4697491_monash_165923.pdf (1.88 MB)
US and EU cooperation on financial regulatory reform during the financial crisis: the role of interdependence
thesisposted on 2017-02-27, 06:04 authored by O'Shea, Peter Mark
After progressively deepening political, security, trade and financial ties over successive decades, at the time the financial crisis hit Europe in 2008, the level of financial and economic interdependence between the United States and the European Union was highly developed. Examining several case studies on US and EU cooperation on financial regulatory reforms in the early stages of the financial crisis — the convergence of accounting standards across the Atlantic, the regulation of credit default swaps, the regulation of credit ratings agencies and a reinforced role for the International Monetary Fund and the Financial Stability Board — this thesis considers the role that financial and economic interdependencies played in policy decision-making. It follows an approach outlined by Keohane and Nye, considering the political processes involved in situations of complex interdependence. This research shows how, in an effort to save, protect and reinforce their respective and common financial and economic interests in each other’s markets and around the world, they developed a coordinated agenda for bilateral and international financial regulatory reform. The result was not only a deeper relationship, intensification of the transgovernmental decision-making policy process, but also greater policy convergence in several financial regulatory issue-areas.
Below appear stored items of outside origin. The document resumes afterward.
Ir -2.729 11.027 10.456
Ir 0 11.027 10.456
Ir 2.729 11.027 10.456
Ir 5.457 11.027 10.456
Ir 1.364 0.788 12.684
Ir 4.093 0.788 12.684
Ir 6.821 0.788 12.684
Ir 9.55 0.788 12.684
Ir 12.279 0.788 12.684
Ir 0 3.151 12.684
Ir 2.729 3.151 12.684
Ir 5.457 3.151 12.684
Ir 8.186 3.151 12.684
Ir 10.914 3.151 12.684
Ir -1.364 5.514 12.684
Ir 1.364 5.514 12.684
Ir 4.093 5.514 12.684
Ir 6.822 5.514 12.684
Ir 9.55 5.514 12.684
Ir -2.729 7.877 12.684
Ir 0 7.877 12.684
Ir 2.729 7.877 12.684
Ir 5.457 7.877 12.684
Ir 8.186 7.877 12.684
Ir -4.093 10.24 12.684
Ir -1.364 10.24 12.684
Ir 1.364 10.24 12.684
Ir 4.093 10.24 12.684
Ir 6.822 10.24 12.684
Ir 2.721 0.013 14.914
Ir 5.45 0.007 14.896
Ir 8.186 -0.001 14.893
Ir -1.366 2.364 14.89
Ir 1.378 2.354 14.907
Ir 4.087 2.366 14.912
Ir 6.811 2.365 14.894
Ir 9.547 2.376 14.908
Ir -0.006 4.733 14.902
Ir 2.74 4.718 14.905
Ir 5.442 4.728 14.911
Ir 8.195 4.724 14.905
Ir 10.898 4.735 14.931
Ir -4.076 7.079 14.904
Ir -1.37 7.09 14.911
Ir 1.36 7.089 14.897
Ir 4.089 7.103 14.91
Ir 6.823 7.097 14.905
Ir -2.713 9.443 14.913
Ir -0.019 9.446 14.911
Ir 2.738 9.444 14.908
Ir 8.179 9.449 14.904
Ir 5.453 9.453 14.911
Ir 4.105 11.806 14.905
Ir 6.809 11.809 14.906
Ir 1.332 3.948 17.045
Ir 6.836 3.957 17.044
Ir -4.116 8.67 17.045
Ir 1.371 8.675 17.05
Ir -2.733 11.018 17.049
Ir 2.695 11.053 17.042
Ir -0.023 1.586 17.069
Ir 8.179 1.557 17.062
Ir 10.916 1.586 17.064
Ir -1.365 3.894 17.052
Ir 0.028 6.289 17.122
Ir 2.717 6.31 17.062
Ir 5.464 6.291 17.056
Ir 8.18 6.298 17.063
Ir -5.445 11.03 17.057
Ir 0.004 11.045 17.071
Ir 5.483 1.566 17.156
Ir 9.519 3.914 17.226
Ir 6.844 8.646 17.171
Ir 2.711 1.558 17.276
Ir 4.099 3.967 17.265
Ir -2.74 6.298 17.27
Ir 4.065 8.65 17.266
Ir -1.362 8.704 17.306
Ir 5.461 11.053 17.271
C 4.992 1.871 19.216
C -0.423 6.56 19.172
C 6.311 8.924 19.221
C 3.597 1.308 19.264
C 2.629 2.37 19.306
C 4.777 3.36 19.255
C 3.372 3.662 19.3
C 9.401 3.799 19.34
C -1.799 5.99 19.251
C -2.762 7.055 19.322
C -0.616 8.036 19.272
C 4.908 8.382 19.257
C 3.959 9.461 19.3
C 6.121 10.416 19.267
C 4.721 10.741 19.306
C -2.018 8.355 19.374
H 8.523 3.212 19.64
H -1.976 4.986 19.637
H 3.416 0.319 19.686
H 1.636 2.284 19.75
H 10.3 3.301 19.733
H 5.55 4.017 19.662
H 2.95 4.567 19.741
H 4.714 7.391 19.675
H 0.163 8.686 19.678
H 2.962 9.389 19.736
H 6.9 11.06 19.68
H 4.308 11.651 19.744
H 9.308 4.806 19.771
H 0.353 6.103 19.798
H -3.745 6.96 19.786
H -3.519 9.843 19.854
H 6.18 0.249 20.04
H 6.96 1.833 20.119
H 7.365 7.24 20.082
H 8.27 8.773 20.131
C 5.993 1.319 20.212
C 7.271 8.328 20.231
C -2.538 9.491 20.21
H -1.842 10.338 20.19
H 5.625 1.454 21.247
H 6.91 8.509 21.262
H -2.649 9.155 21.258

This research finds there are several important theoretical and policy implications of this cooperation. It shows how financial markets and economic interdependencies had a direct causal effect on the decisions by regulators and policy-makers to cooperate on policy reform. US and EU financial and economic interdependencies were found to have constrained the agenda of political actors and diminished their alternatives. The policy implications are that closing existing gaps in transatlantic financial governance, sustaining political will for close policy cooperation and maintaining a robust regular and effective dialogue to contain the risks of financial contagion in the transatlantic market remains imperative.